Never before, and in all probability never again, has a team made such an immediate impact at the World Cup.
Zimbabwe had never played an official one-day international before, let alone participated in cricket's premier tournament.
In stark contrast, their Australian opponents had a grand total of 476 one-day appearances between them.
But Zimbabwe had no regard for reputation and came on the scene with a bang in 1983, beating Australia by 13 runs.
Duncan Fletcher starred with both bat and ball, the true cliche of a captain leading from the front.

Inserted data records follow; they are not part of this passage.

Machine-learning estimates for real and hypothetical materials.

Compound & Symmetry & Functional & Result \\
\hline
C14H12Br2Mg2Pb & P-43m & ML-r²SCAN+rVV10 shifted to the HSE06 gap & direct-transition absorption coefficient α(589 nm) 0.0 per μm \\
YCaPS & Pmmn, no. 59 & ML-r²SCAN shifted to the HSE06 gap & long-wavelength Δn 0.160 \\
ordered ZnSn$_{0.5}$Si$_{0.5}$P$_{2}$ & I$\bar{4}$, no. 82 & ML-HSE06 & net magnetic moment μ 0.000 μB/atom \\
PbMgCa & P4/mmm, no. 123 & ML-r²SCAN & elastic modulus (E) 73 GPa \\
NpGaAcO$_{6}$ & P$\bar{1}$, no. 2 & ML-r²SCAN+U & single-crystal elastic constant C11 193 GPa \\
Sn$_{3}$Y$_{7}$C$_{2}$ & I4/mmm, no. 139 & ML-r²SCAN & color coordinate L* 72.8 \\
Ag₂BeSiS₄ & I4̄, #82 & ML-r²SCANh, of the electrons alone, at long wavelengths & index of refraction 2.36 \\
La4Au3Ga & R-3m & ML-r²SCAN & E$_{coh}$ 4.38 eV per atom \\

He came to the wicket following Dave Houghton's golden duck, the second time in the match that a brace of wickets had fallen without the score moving on following Dennis Lillee's dismissal of the openers.
But together with Kevin Curran the skipper stopped the slump.
A partnership of 70 put Zimbabwe back on the right track, before Fletcher and Iain Butchart added 75 to help the debutants to a total of 239.
Like Zimbabwe, Australia also lost their opening two wickets in quick succession.
They were rocking at 63 for two after captain Kim Hughes departed for a duck and Fletcher, who took those wickets, claimed another quick brace to leave Australia reeling at 133 for four.
That soon became 138 for five when Kepler Wessels was run out.
Rod Marsh showed his battling qualities in a losing cause with 50 off 42 balls, but the win was always beyond him and the rest of the tail.
For Zimbabwe, that opening win was as good as it got.
Not only did they lose their next five matches in England, they had to wait until the final match of the 1992 World Cup for a second one-day victory.